The Forums › Forums › For The Non-ADD › Other › Understanding a partner with ADHD › Re: Understanding a partner with ADHD
r123 It sounds like you have slowly slipped into the role of parent. You are afraid to ask him to take on any responsibilities, he lets you look after all decision making in the home, and when you do ask for help he sulkily does it, but only in his own time. What changed between year 3 of your marriage and now. Was he doing the same things and you overlooked it because you were in love, or was there really a monumental change. Was there a new stressor added to your relationship, was he always angry or has it been increasing over time and in severity. ADHD is always there but it can slip into the background or really rear its ugly head when there is a lot of stress. But that does not mean that you need to be the recipient of all this anger. Has he been travelling more in the last eight years and now with his job he feels like he has to be always on when he is gone. Maybe when he gets home after weeks of travelling he needs to decompress and doesn’t want to be bothered for a few days while he deals with things. That is fair but only if he explains these things to you. You are not a mind reader and the uncertainty is adding an ugly component to your marriage that will eventually lead it to fail.
As for household chores that you are saving for when he gets home, hire out. There are always advertisements for handyman services that you can check out with the BBB. That way these things get done, and hubby doesn’t feel he is forced to do them. The next time he is home you should ask him how he feels your relationship is going. No one likes this conversation but sometimes you need to reassess where you are and where you heading. When he is home continue like he is not there. Continue to go out with friends and do the stuff you regularly do. Ask him to put aside a few hours for the two of you to spend together. Maybe go out to dinner or see friends you haven’t seen for a few months. Do this for the next few times hubby is home. If he sees that you aren’t dependent on him and you have other things going on that don’t include him maybe he will start to realize that you aren’t a doll he leaves in the corner just waiting on his return. It sounds as though you drop everything when he comes home and make him your reason for being.
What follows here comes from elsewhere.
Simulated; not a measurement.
{"formula": "Li2MnVF6", "space_group": "R3", "property": "magnetic ordering temperature, exchange couplings and magnons", "method": {"name": "r²SCAN+U (U = 1.7 eV on Mn and 1 eV on V) fit to collinear orders' energies, with a classical Monte Carlo", "program": "The DFT code and UppASD 6.0.2", "known_error": "On oxides and fluorides with a U it was mostly too low, and came within a quarter of the measured ordering temperature for 7 of 9 in our first test but only 1 of 11 in a second, where it gave 0.1 to 2 times the measured one, and it was far too high for a ferromagnetic iodide."}, "notes": ["The couplings are from the energies of collinear orders, with the relaxed crystal held. 14 runs were made, in cells of up to 20 atoms. The k-meshes have 48 to 98 points.", "In a ferrimagnet the Curie–Weiss temperature describes only the susceptibility far above the transition, and says little about the transition itself.", "The Curie–Weiss temperature is much rougher than an ordering temperature, and can have the wrong sign where couplings compete.", "A coupling's neighbours are the number of such pairs that an atom of its first site has, on average.", "With a U the couplings and magnons may still be too strong. Classical spins order too low, which can hide that in the temperature.", "The remaining notes are on the crystal's structure and ground state.", "In our tests on five chlorides and bromides, the gap in r²SCAN with a U was up to 1.5 eV too narrow. We have tested no fluoride, whose gap may be several eV too narrow.", "r²SCAN+U can choose the wrong magnetic order, or give one to a crystal that really has none."], "structure": {"cell": {"a": 5.191, "c": 14.132}, "sites": [["Li", "3a", 0, 0, 0], ["Li", "3a", 0, 0, 0.4919], ["Mn", "3a", 0, 0, 0.2072], ["V", "3a", 0, 0, 0.7015], ["F", "9b", 0.011, 0.316, 0.1063], ["F", "9b", 0.0161, 0.6989, 0.6079]], "relaxed_in": "r²SCAN+U (U = 1.7 eV on Mn and 1 eV on V)", "starting_structure": "a calculated one from the Alexandria database"}, "values": {"curie_temperature_K": 25, "mean_field_temperature_K": 35, "curie_weiss_temperature_K": -31, "model_keeps_the_order": true, "magnon_bandwidth_meV": 6.1, "spin_wave_stiffness_meV_Å2": 43, "exchange_stiffness_pJ_per_m": 0.31, "mean_spins_with_what_they_induce_μB": {"Mn": 5.0, "V": 3.0}, "chief_couplings": [{"pair": "Mn–V", "distance_Å": 3.76, "neighbours": 3, "spins": "opposed", "J_meV": -1.74}, {"pair": "Mn–V", "distance_Å": 3.86, "neighbours": 3, "spins": "opposed", "J_meV": -1.28}, {"pair": "V–V", "distance_Å": 5.19, "neighbours": 6, "spins": "parallel", "J_meV": -0.03}, {"pair": "V–V", "distance_Å": 5.58, "neighbours": 6, "spins": "parallel", "J_meV": 0.01}, {"pair": "Mn–Mn", "distance_Å": 5.58, "neighbours": 6, "spins": "parallel", "J_meV": 0.01}]}, "ground_state": {"method": "r²SCAN+U", "program": "dft", "energy_above_hull_meV_per_atom": 23, "magnetic_order": "ferrimagnetic"}, "notes_on_the_results": {"notes": ["They are fitted to E = −Σ J e·e over pairs of unit vectors, so a positive J favours parallel spins. There are 7 couplings, out to 6.4 Å, which take in those of longer bonds. Of the couplings, 2 are too small to tell from none, and taken as none. The fit misses the energies by 0.00 meV per spin, where those energies span 9.1 meV per spin.", "All of one atom's couplings add up to: Mn +9.14, V +8.94 meV. In such a sum each counts as positive where it favours this order. In the model, parallel spins lie 9.1 meV per spin above this order, with the structure held.", "In the model this order is stable against every small turn, so no spiral, canting or other order lies lower.", "The magnons are from linear spin-wave theory without anisotropy. Their stiffness is the geometric mean of three principal values that run from 39 to 50 meV Å².", "With the same couplings, quantum spins that all had one S would have mean-field and Curie–Weiss temperatures (S + 1)/S times as large as these classical ones. But the model's moments differ in size, and if the real spins do too, no such factor holds."]}, "run_times": {"this_property": ["r²SCAN+U single point, 7 runs (spin-polarised): from 7 s (10 atoms, 98 k-points) to 27 s (20 atoms, 49 k-points) on 4 vCPUs (Intel Xeon), summing to 1.8 min.", "r²SCAN+U single point, 7 runs (20 atoms, 48 k-points, spin-polarised): 7 to 22 s each on 16 vCPUs (Intel Xeon), summing to 92 s.", "UppASD, classical Heisenberg Monte Carlo temperature scan with the model's ground state and spin waves (2 spins and 15 couplings per cell, supercells of some thousands of spins): 31 s on 16 vCPUs (AMD EPYC).", "Together these used 40 vCPU-minutes."]}}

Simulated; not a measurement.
{"formula": "RbMgNpTe3", "space_group": "Cmcm", "property": "effective masses", "method": {"name": "r²SCAN+rVV10 without spin–orbit coupling or phonons, as the bare bands' conductivity masses, averaged over each edge's carriers at 300 K", "program": "The DFT code and BoltzTraP2 26.3.1", "known_error": "We have no test on magnets or on bands as narrow as its electrons', whose masses depend strongly on the functional, and whose real carriers often hop as small polarons."}, "notes": ["A carrier's mass is the harmonic mean over directions.", "The distance to the next band is the least at one k-point, among the states within 0.1 eV of the edge.", "A density-of-states mass is that of one band with both spins which would hold as many carriers.", "The moments are held in their order, which a real crystal may have lost at 300 K. Another order, even of nearly the same energy, can halve or double a heavy mass.", "In reality an actinide's 5f bands are much changed by spin–orbit coupling and by correlation, which are left out, so the figures for any edge that is made of them are only a rough guide.", "Coordinates of k are in the reciprocal axes of the conventional cell.", "The remaining notes are on the crystal's structure and ground state.", "A partly filled 5f shell has several states in r²SCAN, and a calculation can end in one that is up to 0.1 eV per atom above the lowest, with another gap and another ranking of the magnetic orders.", "The ground state's moments on neptunium are the spins alone, without the orbital moments that spin–orbit coupling brings. The real moments on neptunium, and their order, may be quite different, or they may vanish.", "The ground state's two gaps alone don't show whether spin–orbit coupling has inverted the bands.", "With moments on an open 5f shell, the gap in r²SCAN+rVV10 was typically one to two thirds of HSE06's in our tests, both without spin–orbit coupling, which may narrow them.", "With spin–orbit coupling a gap in r²SCAN+rVV10 is usually too narrow, unless the bands are inverted, so it needn't be nearer the real one than the gap without.", "r²SCAN+rVV10 can choose the wrong magnetic order, or give one to a crystal that really has none."], "caution": "Some of these results are doubtful; see the notes after them.", "values": {"electron_mass_mₑ": 3.6, "electron_masses_by_direction_mₑ": {"along c": 2.5, "along a": 2.5, "along b": 22}, "electron_density_of_states_mass_mₑ": 3.8, "effective_density_of_conduction_states_at_300_K_per_cm3": 1.8e+20, "conduction_bottom_at": "zone-boundary point k = (0, 1, 0)", "distance_to_the_next_conduction_band_of_its_spin_eV": 0.0, "distance_to_the_conduction_bottom_of_the_other_spin_eV": 0.45, "hole_mass_mₑ": 0.67, "hole_masses_by_direction_mₑ": {"along a": 0.24, "along b": 4.0, "along c": 19}, "hole_density_of_states_mass_mₑ": 1.2, "effective_density_of_valence_states_at_300_K_per_cm3": 3.4e+19, "valence_top_at": "Γ", "distance_to_the_next_valence_band_of_its_spin_eV": 0.0, "distance_to_the_valence_top_of_the_other_spin_eV": 1.05}, "structure": {"cell": {"a": 4.599, "b": 15.884, "c": 12.049}, "sites": [["Rb", "4c", 0, 0.2528, 0.25], ["Mg", "4c", 0, 0.5372, 0.25], ["Np", "4a", 0, 0, 0], ["Te", "4c", 0, 0.9324, 0.25], ["Te", "8f", 0, 0.3692, 0.5576]], "relaxed_in": "r²SCAN+rVV10", "starting_structure": "a calculated one from the Open Quantum Materials Database"}, "ground_state": {"method": "r²SCAN+rVV10", "program": "dft", "energy_above_hull_meV_per_atom": 12, "magnetic_order": "ferromagnetic", "kind_of_order_is_decided_in_this_method": false}, "notes_on_the_results": {"notes": ["Spin–orbit coupling, which is left out, takes much of r²SCAN+rVV10's gap, so the real masses may be far from these, and even several times lighter.", "The remaining notes are on the crystal's structure and ground state.", "The magnetic order is undecided, since the lowest states are too close to rank with confidence.", "The gap depends on the order: in r²SCAN+rVV10 and on the same k-points, another state, with opposed spins and no net moment, has a gap that is 0.07 eV wider."]}, "run_times": {"this_property": ["r²SCAN+rVV10 single point with band energies, 6 runs (12 atoms, 96 k-points, spin-polarised): from 1.8 min (bands at 34 k-points) to 6.0 min (bands at 253 k-points) on 16 vCPUs (Intel Xeon), summing to 27 min.", "BoltzTraP2, band interpolation and Boltzmann transport (12 atoms, 11 bands, 700 irreducible k-points): 15 s on 4 vCPUs (Intel Xeon).", "Together these used 7.3 vCPU-hours."]}}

If he continues to put himself down maybe it is time to suggest that he talks to someone. Maybe because of his ADHD he feels like he is a fraud always this close to discovery. The arguments probably make him feel bad about himself and resentful of you and you can only reassure you love him for only so long. Until he takes positive steps to reinforce his self esteem it is like spitting into the wind when you want a shower. And find someone you can talk to that helps you deal with the home situation. It feels like only half a life when you are looking forward to his leaving again.